4. Using the OAuth protocol for authentication to services or applications
The OAuth protocol allows the authentication credentials of a third-party service (e.g. Google G Suite, Microsoft 365, Apple, Facebook, etc.) to be used to access external services or platforms that are not directly connected to the authentication service.
When using this authentication protocol, there is an exchange of data between the person managing the account and the service. If a corporate account (e.g. Google G Suite or Microsoft 365) is used to access an application outside the corporate perimeter, information could potentially be exchanged that introduces unmapped risks.
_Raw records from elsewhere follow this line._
Q: What does ML-r2SCAN+rVV10 give for orthorhombic ScGe₂(010) on a tetragonal AlInAs₂(001) [zincblende (100)] substrate (remark: this method failed a lab check)?
A: The ideal work of separation is 1.48 J m⁻².

Task: estimate the ML-r2SCAN+rVV10 result for hexagonal BaAgP(10-10) on a tetragonal InPS₄(100) substrate (remark: this method failed a lab check).
Answer: ideal work of separation 0.69 J m⁻²

Q: What does ML-r2SCAN+rVV10 give for cubic ZrN(100) on a monoclinic As₂Se₃(010) substrate (remark: this method failed a lab check)?
A: The ideal work of separation is 1.25 J m⁻².

Task: estimate the ML-r2SCAN+rVV10 result for cubic RaF₂(111) on an orthorhombic CuSe₂(010) substrate (remark: this method failed a lab check).
Answer: ideal work of separation 0.31 J m⁻²

Q: What does ML-r2SCAN+rVV10 give for P4/mbm YB4(100) on I4/mmm Ir2Si(100) (remark: this method failed a lab check)?
A: The ideal work of separation is 3.63 J m⁻².

Q: What does ML-r2SCAN+rVV10 give for orthorhombic Ge₂ON₂(110) on a TiO₂(101) [I4₁/amd] substrate (remark: this method failed a lab check)?
A: The ideal work of separation is 1.32 J m⁻².

Q: What does ML-r2SCAN+rVV10 give for orthorhombic SrCO₃(001) on a cubic InAs(110) substrate (remark: this method failed a lab check)?
A: The ideal work of separation is 0.37 J m⁻².

Q: What does ML-r2SCAN+rVV10 give for orthorhombic NiGe(011) on an orthorhombic BaMgF₄(010) substrate (remark: this method failed a lab check)?
A: The ideal work of separation is 0.36 J m⁻².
Properties predicted by machine learning for materials that may not exist (not first-principles results):

ML-r2SCAN+rVV10 with HSE06 band edges predicts that F-43m ErNiSb(110) on Cmc21 Sr2Nb2O7(010) (remark: 4f levels left out) has a VBM of ErNiSb relative to Sr2Nb2O7 of 3.92 eV.

ML-r2SCAN+rVV10 with HSE06 band edges predicts that the OsP2(101) (Pnnm)/FeS2(100) (Pa-3) heterojunction has a VBM of OsP2 relative to FeS2 of 1.13 eV.

ML-r2SCAN+rVV10 with HSE06 band edges gives P63mc BeO(0001)B on Cmc21 Si2N2O(110) a VBM of BeO relative to Si2N2O of -2.28 eV.

ML-r2SCAN+rVV10 with HSE06 band edges predicts that the SeO2(100) (P42/mbc)/C(110) (Fd-3m) heterojunction has a VBM of SeO2 relative to C of -0.77 eV.

ML-r2SCAN+rVV10 with HSE06 band edges gives the Ga2O3(01-12) (R-3c)/Zr3GeO8(103) (I-42m) heterojunction a VBM of Ga2O3 relative to Zr3GeO8 of -0.22 eV.

ML-r2SCAN+rVV10 with HSE06 band edges gives the Bi2OS2(001) (P4/nmm)/MgB7(010) (Imma) heterojunction a VBM of Bi2OS2 relative to MgB7 of -0.36 eV.

ML-r2SCAN+rVV10 with HSE06 band edges predicts that I-42m Cu2CdSnS4(001) on P-421m BaSe3(100) has a VBM of Cu2CdSnS4 relative to BaSe3 of 0.72 eV.

ML-r2SCAN+rVV10 with HSE06 band edges predicts that Fm-3m CoO(100) on Fm-3m CaS(100) has a VBM of CoO relative to CaS of 0.49 eV.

{"compound": "Br2MnN3", "space_group": "Cmce", "method": "ML-r2SCAN", "highest LO phonon frequency at Γ [cm^-1]": 2276}
{"compound": "Ba3NiNb2O9", "space_group": "P-3m1", "method": "ML-r2SCAN+U", "highest LO phonon frequency at Γ [cm^-1]": 804}
{"compound": "CaLaSbTe", "space_group": "R3m", "method": "ML-r2SCAN+rVV10", "highest LO phonon frequency at Γ [cm^-1]": 203}
{"compound": "TlAsP2S6", "space_group": "P2_1", "method": "ML-r2SCAN", "highest LO phonon frequency at Γ [cm^-1]": 635}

In most cases, those who use these 'do-it-yourself' solutions act in good faith and out of a lack of information: the user looks for shortcuts to solve problems that prevent them from getting the job done quickly, without considering the security and efficient information management implications.
How to mitigate Shadow IT
IT managers, in addition to implementing all technical and best-practice countermeasures to minimise shadow IT, should, in agreement with the company management, provide company employees and collaborators with an IT regulation that clearly states which policies the user must comply with.
The regulation must clearly state which company software is authorised to perform the work and what minimum security policies must be adopted to ensure an acceptable level of security and resilience of company data.
Corporate tools must be chosen in a manner that
- facilitate the performance of work,
- do not restrict operations
- do not induce the user to seek alternative solutions.
- a key factor in the choice of individual productivity software is its use on heterogeneous and mobile devices.
But the crucial point in combating the Shadow IT phenomenon is to increase the culture of security and good data management in users with cyclically repeated training courses.
Users must be encouraged to submit their own problems or shortcomings of the software used in the company to the IT department, instead of seeking solutions on their own.
At the same time, IT department managers must be inclined to listen to users' requests to provide solutions through better use of the software already in the company or, in the case of deficiencies in the solutions already adopted, to evaluate alternative proposals suggested by users. An effective collaboration between users and the IT department, with the screening of new solutions can also be a stimulus to adopt more efficient alternative solutions. The attitude of the IT department must be one of active and receptive listening to user requests. A closed attitude towards suggestions only risks being labelled as the 'Department of NO', and feeding Shadow IT, with the practice of 'do-it-yourself'.